■ TASK TO COMPLETE ■
Transcribe all records, preserving every character.

--- START ---

Calculated properties

PtCuAl$_2$ (space group P4mm, No. 99) was studied in BLYP, where its formation energy per atom equals -0.38 eV per atom.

Simulation summary

Crystal & Symmetry & Case & Method & Result \\
\hline
(001) chalcopyrite CdGeAs₂ surface & - & terminated by a half layer of As, with CdGe beneath, from the bulk band edges & HSE06 & IP 5.21 eV \\
(100) Ba₂ReO₅ surface & #62 & terminated by BaO₂ (out of BaReO₂), with O, Re (out of BaReO₂) and BaO beneath & r2SCAN & E_surf 0.63 J/m2 \\
ferroelectric LiNbO₃ & #161 & substitutional Sb impurity at the Nb site & DD-RSH-CAM & spectral width of the emission at T = 300 K (e⁻ capture, initial q = +1) 0.81 eV \\
(101̄0) ScRhAs surface & #189 & Sc-terminated, with As beneath & r2SCAN & WF 3.51 eV \\
Mg₄TiN₄ & #2 & Ti vacancy & r2SCAN with HSE06 band edges & unpaired electron count at charge +4 0.00; unpaired electron count at charge +2 0.00; unpaired electron count at charge +1 1 \\
CoCr₃Te₈ & #12 & - & r2SCAN+rVV10 & monolayer WF 5.41 eV; net moment μ_net of the free-standing layer 7.58 μB per formula unit; layer height h from lowest to highest nucleus 3.39 Å; layer strain upon isolation from the bulk -5.3 %; interlayer d-spacing of the bulk 5.92 Å; shortest interlayer contact 3.64 Å \\
Sc₂TeO₆ & #136 & substitutional N impurity at the O site, 8j site at (0.31, 0.31, 0.35) & r2SCAN with HSE06 band edges & spectral width of the emission at T = 300 K (e⁻ capture, initial q = 0) 0.65 eV \\
hexagonal BN & - & substitutional Mg impurity at the B site & HSE06 & (0/1+) charge transition level above the VBM 0.98 eV; (0/1+) charge transition level below the CBM 4.57 eV; (1−/0) charge transition level above the VBM 1.85 eV; (1−/0) charge transition level below the CBM 3.70 eV \\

SiOCH model surface of methylated a-SiO2 (2.8 Si-CH3/nm², 1.4 OH/nm²), RuO4 adsorbed on a full inhibitor layer of butyl(dimethylamino)dimethylsilane (bound by SiMe2(nBu)(NMe2) + H* → SiC6H15* + C2H7N; 0.7 per nm²), cell footprint 1.45 nm² | transition-state theory on optB88-vdW//r²SCAN+rVV10 (remark: not checked against measurements; one patch of a glass that a learned potential made; the slab may have a lower form; with estimated vibrations) | Arrhenius desorption activation energy of the intact molecule at 250 °C: 0.44 eV | lg(k_des/s⁻¹), molecular desorption, T = 150 °C: 10.1 | lg(k_des/s⁻¹), molecular desorption, T = 250 °C: 11.2 | lg(k_des/s⁻¹), molecular desorption, T = 350 °C: 11.8
amorphous Si3N4, surface groups: 4.3 NH2/nm² + 4.3 NH/nm², acetic acid adsorbed, cell footprint 1.16 nm² | transition-state theory on rev-vdW-DF2//r²SCAN+rVV10 (remark: not checked against measurements; one patch of a glass that a learned potential made; the slab has a lower form) | Arrhenius desorption activation energy of the intact molecule at 250 °C: 0.86 eV | lg(k_des/s⁻¹), molecular desorption, T = 150 °C: 7.9 | lg(k_des/s⁻¹), molecular desorption, T = 250 °C: 9.9 | lg(k_des/s⁻¹), molecular desorption, T = 350 °C: 11.2 | lg(k_des/s⁻¹), molecular desorption, T = 450 °C: 12.2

DFT results

- BIn3N3P in P3m1: r²SCAN (remark: doubtful; without LO-TO splitting) top optical phonon 919 cm-1
- AlPt in P4/mmm: HSE06 (remark: without LO-TO splitting) top optical phonon 219 cm-1
- AgAsIn2S2 in I-4m2, pressurized to 1 GPa: PBEsol (remark: without LO-TO splitting) top optical phonon 296 cm-1
- HfV5W2 in I4/mmm: PBEsol (remark: without LO-TO splitting) top optical phonon 280 cm-1
- Ag2AuNi in R3m: MACE-MPA-0 (machine-learned potential) (remark: without LO-TO splitting) top optical phonon 194 cm-1
- lanthanum oxide bromide in P4/nmm, pressurized to 0.5 GPa: r²SCAN (remark: without LO-TO splitting) top optical phonon 453 cm-1
- MgSiTe4Tl2 in I-42m: AM05 (remark: without LO-TO splitting) top optical phonon 337 cm-1
- AsBi2SbY4 in P2/m: PET-MAD-S 1.6 (machine-learned potential) (remark: without LO-TO splitting) top optical phonon 171 cm-1
- Fe4PdTi in F-43m: PBEsol (remark: doubtful; without LO-TO splitting) top optical phonon 394 cm-1
- Ge9Si in I-4m2, uniaxial ε_[110] = +1.6%, ε⊥ = 0: GFN1-xTB (tight binding) (remark: without LO-TO splitting) top optical phonon 301 cm-1
- Ge2Pd2Y in I4/mmm, -0.5% axial strain in the [100] direction: PBEsol (remark: without LO-TO splitting) top optical phonon 273 cm-1
- scheelite-type lutetium vanadate in I4_1/a, (110) biaxial strain, ε∥ = +1%, ε⊥ = 0: PBEsol (remark: without LO-TO splitting) top optical phonon 818 cm-1; vs observed: unstrained LuVO4 (I41/a): highest zone-centre phonon = 830 cm⁻¹ (Raman)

--- END ---

■ SOLUTION TO THE PROBLEM ■
Calculated properties

PtCuAl$_2$ (space group P4mm, No. 99) was studied in BLYP, where its formation energy per atom equals -0.38 eV per atom.

Simulation summary

Crystal & Symmetry & Case & Method & Result \\
\hline
(001) chalcopyrite CdGeAs₂ surface & - & terminated by a half layer of As, with CdGe beneath, from the bulk band edges & HSE06 & IP 5.21 eV \\
(100) Ba₂ReO₅ surface & #62 & terminated by BaO₂ (out of BaReO₂), with O, Re (out of BaReO₂) and BaO beneath & r2SCAN & E_surf 0.63 J/m2 \\
ferroelectric LiNbO₃ & #161 & substitutional Sb impurity at the Nb site & DD-RSH-CAM & spectral width of the emission at T = 300 K (e⁻ capture, initial q = +1) 0.81 eV \\
(101̄0) ScRhAs surface & #189 & Sc-terminated, with As beneath & r2SCAN & WF 3.51 eV \\
Mg₄TiN₄ & #2 & Ti vacancy & r2SCAN with HSE06 band edges & unpaired electron count at charge +4 0.00; unpaired electron count at charge +2 0.00; unpaired electron count at charge +1 1 \\
CoCr₃Te₈ & #12 & - & r2SCAN+rVV10 & monolayer WF 5.41 eV; net moment μ_net of the free-standing layer 7.58 μB per formula unit; layer height h from lowest to highest nucleus 3.39 Å; layer strain upon isolation from the bulk -5.3 %; interlayer d-spacing of the bulk 5.92 Å; shortest interlayer contact 3.64 Å \\
Sc₂TeO₆ & #136 & substitutional N impurity at the O site, 8j site at (0.31, 0.31, 0.35) & r2SCAN with HSE06 band edges & spectral width of the emission at T = 300 K (e⁻ capture, initial q = 0) 0.65 eV \\
hexagonal BN & - & substitutional Mg impurity at the B site & HSE06 & (0/1+) charge transition level above the VBM 0.98 eV; (0/1+) charge transition level below the CBM 4.57 eV; (1−/0) charge transition level above the VBM 1.85 eV; (1−/0) charge transition level below the CBM 3.70 eV \\

SiOCH model surface of methylated a-SiO2 (2.8 Si-CH3/nm², 1.4 OH/nm²), RuO4 adsorbed on a full inhibitor layer of butyl(dimethylamino)dimethylsilane (bound by SiMe2(nBu)(NMe2) + H* → SiC6H15* + C2H7N; 0.7 per nm²), cell footprint 1.45 nm² | transition-state theory on optB88-vdW//r²SCAN+rVV10 (remark: not checked against measurements; one patch of a glass that a learned potential made; the slab may have a lower form; with estimated vibrations) | Arrhenius desorption activation energy of the intact molecule at 250 °C: 0.44 eV | lg(k_des/s⁻¹), molecular desorption, T = 150 °C: 10.1 | lg(k_des/s⁻¹), molecular desorption, T = 250 °C: 11.2 | lg(k_des/s⁻¹), molecular desorption, T = 350 °C: 11.8
amorphous Si3N4, surface groups: 4.3 NH2/nm² + 4.3 NH/nm², acetic acid adsorbed, cell footprint 1.16 nm² | transition-state theory on rev-vdW-DF2//r²SCAN+rVV10 (remark: not checked against measurements; one patch of a glass that a learned potential made; the slab has a lower form) | Arrhenius desorption activation energy of the intact molecule at 250 °C: 0.86 eV | lg(k_des/s⁻¹), molecular desorption, T = 150 °C: 7.9 | lg(k_des/s⁻¹), molecular desorption, T = 250 °C: 9.9 | lg(k_des/s⁻¹), molecular desorption, T = 350 °C: 11.2 | lg(k_des/s⁻¹), molecular desorption, T = 450 °C: 12.2

DFT results

- BIn3N3P in P3m1: r²SCAN (remark: doubtful; without LO-TO splitting) top optical phonon 919 cm-1
- AlPt in P4/mmm: HSE06 (remark: without LO-TO splitting) top optical phonon 219 cm-1
- AgAsIn2S2 in I-4m2, pressurized to 1 GPa: PBEsol (remark: without LO-TO splitting) top optical phonon 296 cm-1
- HfV5W2 in I4/mmm: PBEsol (remark: without LO-TO splitting) top optical phonon 280 cm-1
- Ag2AuNi in R3m: MACE-MPA-0 (machine-learned potential) (remark: without LO-TO splitting) top optical phonon 194 cm-1
- lanthanum oxide bromide in P4/nmm, pressurized to 0.5 GPa: r²SCAN (remark: without LO-TO splitting) top optical phonon 453 cm-1
- MgSiTe4Tl2 in I-42m: AM05 (remark: without LO-TO splitting) top optical phonon 337 cm-1
- AsBi2SbY4 in P2/m: PET-MAD-S 1.6 (machine-learned potential) (remark: without LO-TO splitting) top optical phonon 171 cm-1
- Fe4PdTi in F-43m: PBEsol (remark: doubtful; without LO-TO splitting) top optical phonon 394 cm-1
- Ge9Si in I-4m2, uniaxial ε_[110] = +1.6%, ε⊥ = 0: GFN1-xTB (tight binding) (remark: without LO-TO splitting) top optical phonon 301 cm-1
- Ge2Pd2Y in I4/mmm, -0.5% axial strain in the [100] direction: PBEsol (remark: without LO-TO splitting) top optical phonon 273 cm-1
- scheelite-type lutetium vanadate in I4_1/a, (110) biaxial strain, ε∥ = +1%, ε⊥ = 0: PBEsol (remark: without LO-TO splitting) top optical phonon 818 cm-1; vs observed: unstrained LuVO4 (I41/a): highest zone-centre phonon = 830 cm⁻¹ (Raman)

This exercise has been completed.